Traditionally, it is normal for all the different items in a Turkish breakfast to be served at the table on separate plates. It is expected that more than one person will share the dishes communally. But, because I almost always eat alone, I usually am served the breakfast on only one or two plates. This is fine with me because it really makes more sense for solo eaters.
This was the first time that Turkish breakfast has been served to me in the more traditional way. My eyes about popped out of my head as these ladies presented with this feast! How would I eat it all? (I don’t think you are expected to.) It is probably in bad form to show photos of empty plates, but I wanted to show you that I certainly did justice to the fabulous meal.
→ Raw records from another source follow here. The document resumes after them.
DFT results

Compound  Space group  System  Method  Remark  Result  measured
cesium gadolinium mercury selenide (CsGdHgSe3)  Cmcm, #63  -  DFT (LDA)  -  a 4.191 Å; cell parameter along the b axis 15.456 Å; c 10.833 Å  a = 4.276, b = 15.877, c = 11.114 Å (153 K, diffraction, on the paper's own axes)
hcp Sc  P63/mmc  -  r2SCAN0  -  a 3.290 Å; c 5.355 Å  a = 3.31 Å (hcp)
CsCl-type LuIr  -  -  rev-vdW-DF2  -  E_f -0.9 eV/atom  formation enthalpy = -171 kJ/mol (298 K, high temperature calorimetry)
strontium gold silicide (SrAuSi3)  I4mm, #107  -  AM05  -  a 4.398 Å; c 9.790 Å  a = 4.409, c = 9.947 Å
HfAg intermetallic  P4/nmm, #129  -  HSE06+D3  -  a 3.380 Å; c 6.520 Å  -
BSb  F-43m, #216  -  DFT (LDA)  -  E_f 0.4 eV/atom  -
Ag2CrO4  Pnma  -  r2SCAN0  -  mean atomic volume 14 Å³/atom  volume = 13.99 Å³/atom (diffraction)
α-NbO2  I4_1/a, #88  -  MS2  -  a 13.707 Å; c 5.993 Å  a = 13.71, c = 5.985 Å (tetragonal, superstructure cell of rutile type)
Os  P6_3/mmc, #194  -  r2SCAN0  -  a 2.718 Å; c 4.273 Å  a = 2.735, c = 4.318 Å (hcp)
europium manganese oxide (EuMnO3)  Pnma, #62  -  rev-vdW-DF2  -  mean atomic volume 11 Å³/atom  volume = 11.67 Å³/atom (diffraction)
C11b WSi2  -  -  hybrid DFT (HSE06)  -  elastic modulus C33 599 GPa; elastic modulus C44 228 GPa; elastic modulus C66 223 GPa  C33 = 552.3 GPa, C44 = 211.6 GPa, C66 = 217.5 GPa
CrC6O6  Pnma, #62  -  optB88-vdW  -  E_f -0.8 eV/atom  -
zinc-blende GaAs  -  r²SCAN-relaxed geometry  an optimally tuned hybrid with spin-orbit coupling  -  calculated band gap 1.2 eV  band gap = 1.42 eV (zincblende, 298 K)
ThCr2Si2-type LaPd2As2  -  -  DFT (r2SCAN)  -  longitudinal wave velocity vl 4.43 km s⁻¹; S-wave velocity VS 2.19 km s⁻¹; Debye temperature 270 K  Debye temperature = 261 K (ThCr2Si2 type, collapsed tetragonal, calorimetric)
cubic ThO2  -  -  vdW-DF-cx  -  calculated band gap 4.4 eV  band gap = 5.4 eV (fluorite (cubic), single crystal, spectroscopic ellipsometry)
orthorhombic BeSiN2  Pna21  -  HSE06+D3  -  bulk modulus K 250 GPa  -
rock-salt YS  -  -  revPBE+D3  -  bulk modulus K 104 GPa  bulk modulus = 93 GPa
rhenium silicide (Re4Si7)  Cm, #8  -  vdW-DF2  -  mean atomic volume 15 Å³/atom  -
cubic BaF2  Fm-3m, #225  -  revPBE  -  high-frequency relative permittivity 2.28  electronic permittivity = 2.1
Mg2Cu intermetallic  Fddd, #70  -  DFT (r2SCAN)  -  mean atomic volume 18 Å³/atom  volume = 18.22 Å³/atom (diffraction)
La4FeSb2S10  Pbcm, #57  -  r2SCAN+D3  in its own antiferromagnetic order  total magnetic moment per atom 0.0 μB/atom  -
YbVO4  I41/amd  -  BLYP  without LO-TO splitting  highest optical phonon frequency at Γ 846 cm⁻¹  highest zone-centre phonon = 898 cm⁻¹ (Raman)
marcasite-type RuP2  Pnnm  -  revPBE+D3  -  a 5.080 Å; cell parameter along the b axis 5.840 Å; c 2.834 Å  a = 5.117, b = 5.891, c = 2.871 Å (diffraction, on the paper's own axes)
silver molybdenum oxide (Ag2Mo2O7)  P-1, #2  -  r2SCANh  -  high-frequency relative permittivity 4.83  -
First-principles data

1. orthorhombic vanadium monoselenide (space group Cmcm), 8 GPa: mBJ magnetic moment per atom 0.00 μB per atom
2. rock salt scandium bismuthide, uniaxially strained by +1% along [111]: DFT-PBEsol electronic DOS in a window of about ±0.2 eV centered on the Fermi energy 0.199 states/eV per atom, mean carrier speed at the Fermi energy 6.437 10⁵ m/s, E(ε) − E(0) 0.493 meV/atom, uniaxial stress σ (positive in tension) 0.608 GPa
3. W3MoS3Se5 (space group Cm), +1.6% biaxial strain in the (100) plane: RPBE computed energy band gap 0.72 eV
4. Ba3CoRhO6 (space group C2/c): PBE+U computed E_CBM − E_VBM over the mesh k-points only (may exceed the true Eg, taken as 0 if below 0.1 eV) 0.00 eV
5. tetragonal hafnium germanate (space group P-42_1m): MACE-MPA-0+D3(BJ) (machine-learned potential) bulk elastic modulus 198 GPa [lab value: HfGeO4 (I41/a): bulk modulus = 242 GPa (high-pressure angle-dispersive powder X-ray diffraction)]
6. trigonal Cu2ZnSiO4 (space group P-3m1): DFT-PBE lattice constant a 2.951 Å, unit-cell edge length c 11.81 Å, D_calc 5.306 g/cm³, mean distance to the closest neighbouring atom 1.873 Å
7. orthorhombic Mo3ZrN2 (space group Amm2), 15 GPa: DFT-PBEsol electronic DOS in a window of about ±0.2 eV centered on the Fermi energy 0.607 states/eV per atom
8. orthorhombic FeNiB2 (space group Amm2), ε = +2% along [010], all other strain components zero: AM05 magnetic moment per atom 0.23 μB per atom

I think I could have eaten a whole jar of those blackberry preserves. (Cumalikizik is famous for its blackberries and bottles of blackberry extract are sold around the town. You dilute it with water to make a refreshing and naturally sweet drink.) One of the women who waited on me had made the preserves.
A great thing about Narlı Bahçe is they position these double-decker pots of tea (ҫay) and hot water around the café and you can serve ҫay to yourself as you run out. It also gives you the opportunity to add however much water you need to enjoy the tea at the strength you prefer.
I also devoured the kaymak—which is like a thick whipped cream—often made from water buffalo milk. It tastes like a cross between sweet butter and whipped cream. It is actually a kind of clotted cream. Pair it with the preserves on this incredible bread and you are transported to heaven!
I kinda’ rolled out of town to catch the bus!
My Last Turkish Breakfast…for this Visit Anyway
It was time to return to Istanbul. In a few days I would fly to Belgrade to meet my daughter, Rebecca. This time I stayed in the Taksim neighborhood and found another wonderful café near my hostel for breakfast: Van Kahvaltı Evi
It is a good thing I like to eat early, because by 9:00 am this place is packed every day. I think I ate breakfast here three times. All the ingredients are fresh, service is prompt, and you never run out of ҫay. The breakfast plate is only 35 lira (about $2.40 USD). Considering that after this breakfast, I had no need for more food until very late afternoon, this was a true bargain!
So that is my tale of only five of the many Turkish breakfasts I enjoyed on my first visit to Turkey. I look forward to returning to Istanbul in July and sitting down to more of these meals sent from heaven.